A closer look at IQ-Learn and IBC

IQ-Learn and implicit behavior cloning (IBC) are two offline IL algorithms that learning a Q function or energy function from expert data instead of directly learning a policy. IBC was proposed to address complex action energy landscapes with discontinuities where commonly used parametric policies (e.g. Gaussian policies) may be misspecified and unable to fit these landscapes. IQ-Learn was proposed to bypass learning an intermediate reward function in regular adversarial IL which may be prone to instability. The realization here is that since the Q function is only trained on expert states in both algorithms, it would not know how to score actions on out-of-distribution states. Thus, they would suffer from the same issues as BC. This is supported by our evaluations where both IBC and IQ-Learn underperform BC.

This should be clear for IBC, given the negative samples drawn to optimize the info-NCE objective only randomized the actions but the states were still the same states in the dataset. However, this might be less obvious for IQ-Learn given its IRL root.

IQ-Learn proposes to replace the discriminator or reward function in adversarial IRL with an implicitly parameterized reward function using the the inverse Bellman operator:

$$ R(s, a) = Q(s, a) - \gamma\mathbb{E}_{P(s'|s, a)}[V(s')] $$

This leads to the following IRL objective:

$$ \begin{align} &\max_{\pi}\min_{R}\mathbb{E}_{d^{\pi}(s, a)}[R(s, a)] - \mathbb{E}_{d^{E}(s, a)}[f(R(s, a))] \\ &= \max_{\pi}\min_{R}(1 - \gamma)\mathbb{E}_{d_{0}(s)}[V(s)] - \mathbb{E}_{d^{E}(s, a)}[f(R(s, a))]\\ &= \max_{\pi}\min_{Q}(1 - \gamma)\mathbb{E}_{d_{0}(s)}[V(s)] - \mathbb{E}_{d^{E}(s, a)}[f(Q(s, a) - \gamma\mathbb{E}_{P(s'|s, a)}[V(s')])]\\ \end{align} $$

where $f$ is a function related to the convex conjugate of f-divergences (see this tutorial on f-divergence and dual RL if interested).

To make this objective work with offline data, IQ-Learn leverages the property:

$$ (1 - \gamma)\mathbb{E}_{d_{0}(s)}[V(s)] = \mathbb{E}_{\mu(s, a)}[V(s) - \gamma\mathbb{E}_{P(s'|s, a)}[V(s')]] $$

which replaces the potentially narrow initial state distribution $d_{0}(s)$ with the stationary distribution $\mu(s, a)$ of any policy.

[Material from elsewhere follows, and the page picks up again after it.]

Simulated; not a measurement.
{"formula": "Ca2MnAsO6", "space_group": "P2_1/m", "property": "refractive index and optical absorption", "method": {"name": "r²SCAN+U by independent particles, moved to HSE06's gap, without excitons, local fields, phonons or spin–orbit coupling", "program": "dft", "known_error": "We have no test on magnets, and in our tests on 54 other crystals with direct gaps over 1.2 eV, it missed the refractive index measured below the gap by 3% on average."}, "notes": ["In a magnet one shift for all transitions is crude, and those within an ion's own shell, which colour many such crystals, are missing.", "The onsets share the error of HSE06's gap. In our tests on 44 magnetic insulators of 3d metals, HSE06 missed the measured gap, mostly an edge of absorption, by 0.7 eV on average, and was usually too wide.", "The remaining notes are on the crystal's structure and ground state.", "In our tests on oxides, the gap in r²SCAN with a U missed measured ones by 0.5 eV on average, and was about as often too wide as too narrow.", "r²SCAN+U can choose the wrong magnetic order, or give one to a crystal that really has none."], "values": {"refractive_index_at_long_wavelengths": 2.05, "electronic_permittivity": 4.22, "refractive_index_at_589_nm": 2.12, "refractive_index_at_589_nm_by_polarisation": {"at 29° from a": 2.04, "at 32° from c": 2.16, "along b": 2.16}, "birefringence_at_long_wavelengths": 0.109, "birefringence_at_589_nm": 0.129, "abbe_number": 20, "onset_of_direct_absorption_at_1_per_μm_eV": 3.13, "onset_above_band_gap_eV": 0.29, "onset_of_direct_absorption_at_10_per_μm_eV": 3.94, "direct_absorption_at_589_nm_per_μm": 0, "efficiency_of_an_ideal_solar_cell_0.5_μm_thick_by_direct_absorption_percent": 2.8}, "structure": {"cell": {"a": 5.401, "b": 7.392, "c": 5.418, "beta": 93.32}, "sites": [["Ca", "2e", 0.0154, 0.25, 0.5419], ["Ca", "2e", 0.503, 0.25, 0.0399], ["Mn", "2a", 0, 0, 0], ["As", "2d", 0.5, 0, 0.5], ["O", "2e", 0.5876, 0.25, 0.4774], ["O", "2e", 0.9335, 0.25, 0.9768], ["O", "4f", 0.2192, 0.0421, 0.2968], ["O", "4f", 0.3196, 0.0395, 0.7619]], "relaxed_in": "r²SCAN+U (U = 1.7 eV on Mn)", "starting_structure": "a calculated one from the Open Quantum Materials Database"}, "ground_state": {"method": "r²SCAN+U", "program": "dft", "energy_above_hull_meV_per_atom": 95, "magnetic_order": "antiferromagnetic"}, "notes_on_the_results": {"notes": ["Every transition is moved up by 1.27 eV, which makes the least direct gap 2.84 eV, as in HSE06. That is also its band gap.", "The transition across r²SCAN+U's least direct gap is forbidden or nearly so: its Kane energy 2|p|²/m is under 0.01 eV. The first transition at that point whose mean Kane energy is 1 eV or more lies 3.00 eV higher.", "Some polarisation reaches 1 per μm at 3.10 eV, and at 3.79 eV all of them do, a spread of 0.69 eV. The first polarisation lies along b and the last at 28° from a, 90° apart. In between, the strongest absorption falls back to 1.0 per μm, at 3.64 eV.", "Up to 10 eV, the mean ε₂, smoothed by 0.1 eV, has peaks of 2.3 at 4.3 eV, 2.3 at 5.0 eV and 4.9 at 6.3 eV.", "Sunlight (AM1.5G) offers 2.8 mA/cm² above the band gap of 2.84 eV, of which a film 500 nm thick on a mirror, with no reflection at its front, absorbs 1.2. With only the radiative loss of a perfect absorber with that gap, a film's efficiency would be 2.8%."]}, "run_times": {"this_property": ["HSE06 single point with band energies (40 atoms, 3×3×3 k-mesh, bands at 7 k-points, spin-polarised): 67 s on 32 vCPUs (AMD EPYC).", "r²SCAN+U single point with independent-particle optics (40 atoms, 96 k-points, 48-point k-mesh for the optics, 334 bands, k·p interpolation between the k-points, spin-polarised): 3.0 min on 16 vCPUs (AMD EPYC).", "r²SCAN+U single point with independent-particle optics (40 atoms, 96 k-points, 1 k-point for the optics, 113 empty bands, spin-polarised): 65 s on 16 vCPUs (AMD EPYC).", "Together these used 1.7 vCPU-hours."]}}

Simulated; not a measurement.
{"formula": "EuInN", "space_group": "P4/nmm", "property": "band gap", "method": {"name": "HSE06, without phonons or spin–orbit coupling", "program": "dft", "known_error": "In our tests HSE06 left no gap in two magnets that are measured to have one of about 1 eV or more."}, "notes": ["The calculation keeps the crystal's symmetry, so it could miss a gap that needs orbitals or charges to order, or atoms to pair.", "The remaining notes are on the crystal's structure and ground state.", "r²SCAN puts Eu's filled 4f levels too high, which narrows the gap of a compound of divalent Eu or closes it, and its volume can be 5% too small. It also binds trivalent Eu too weakly, by about 0.6 eV for each Eu atom beyond its usual error, in our test against measurement.", "r²SCAN can choose the wrong magnetic order in a metal."], "values": {"band_gap_eV": 0.0}, "structure": {"origin_choice": 2, "cell": {"a": 3.798, "c": 7.992}, "sites": [["Eu", "2c", 0.25, 0.25, 0.1468], ["In", "2c", 0.25, 0.25, 0.5812], ["N", "2c", 0.25, 0.25, 0.849]], "relaxed_in": "r²SCAN", "starting_structure": "a calculated one, made by putting other elements into a structure from the Materials Project or the Crystallography Open Database and relaxing it with the learned potential PET-OMat"}, "ground_state": {"method": "r²SCAN", "program": "dft", "energy_above_hull_meV_per_atom": 0, "band_gap_eV": 0.0, "magnetic_order": "ferromagnetic"}, "notes_on_the_results": {"notes": ["Neither spin has a gap at the Fermi level in HSE06."]}, "run_times": {"this_property": ["HSE06 single point with band energies, 2 runs (6 atoms, 128 k-points, bands at 4 k-points, spin-polarised): 2.4 to 2.8 min each on 16 vCPUs (AMD EPYC).", "PBEsol+U single point (6 atoms, 32 k-points, spin-polarised): 4 s on 4 vCPUs (AMD EPYC).", "PBEsol+U search for the lowest filling of the orbitals (6 atoms, 32 k-points, spin-polarised, light settings): 5 s on 4 vCPUs (Intel Xeon 6975P-C).", "PBEsol+U single point (6 atoms, 32 k-points, spin-polarised): 3 s on 4 vCPUs (Intel Xeon 6975P-C).", "Together these used 84 vCPU-minutes."]}}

Choosing $\mu(s, a)$ to be the expert data distribution and the $\chi^{2}$ divergence for $f$, the resulting objective is a regularized version of IBC with a TD error penalty on the Q function:

$$ \begin{align} &\mathbb{E}_{d^{E}(s, a)}[V(s) - Q(s, a)] - \lambda\mathbb{E}_{d^{E}(s, a)}\left[(Q(s, a) - \gamma\mathbb{E}_{P(s'|s, a)}[V(s')])^{2}\right] \\ &= -\underbrace{\mathbb{E}_{d^{E}(s)}[\log\pi(a|s)]}_{\text{Behavior cloning}} - \lambda\underbrace{\mathbb{E}_{d^{E}(s, a)}\left[(Q(s, a) - \gamma\mathbb{E}_{P(s'|s, a)}[V(s')])^{2}\right]}_{\text{TD regularization}} \end{align} $$

Issues with IQ-Learn: It is clear that the Q function is only trained on expert states and never on OOD states. So the critic does not know how to rank actions in OOD states. In the tabular setting, suppose we initialize the critic to be uniformly zero. Since the critic never receives any update on OOD states, the critic will remain uniformly zero in those states. This is in fact observed in our tabular experiment here (copied in figure below).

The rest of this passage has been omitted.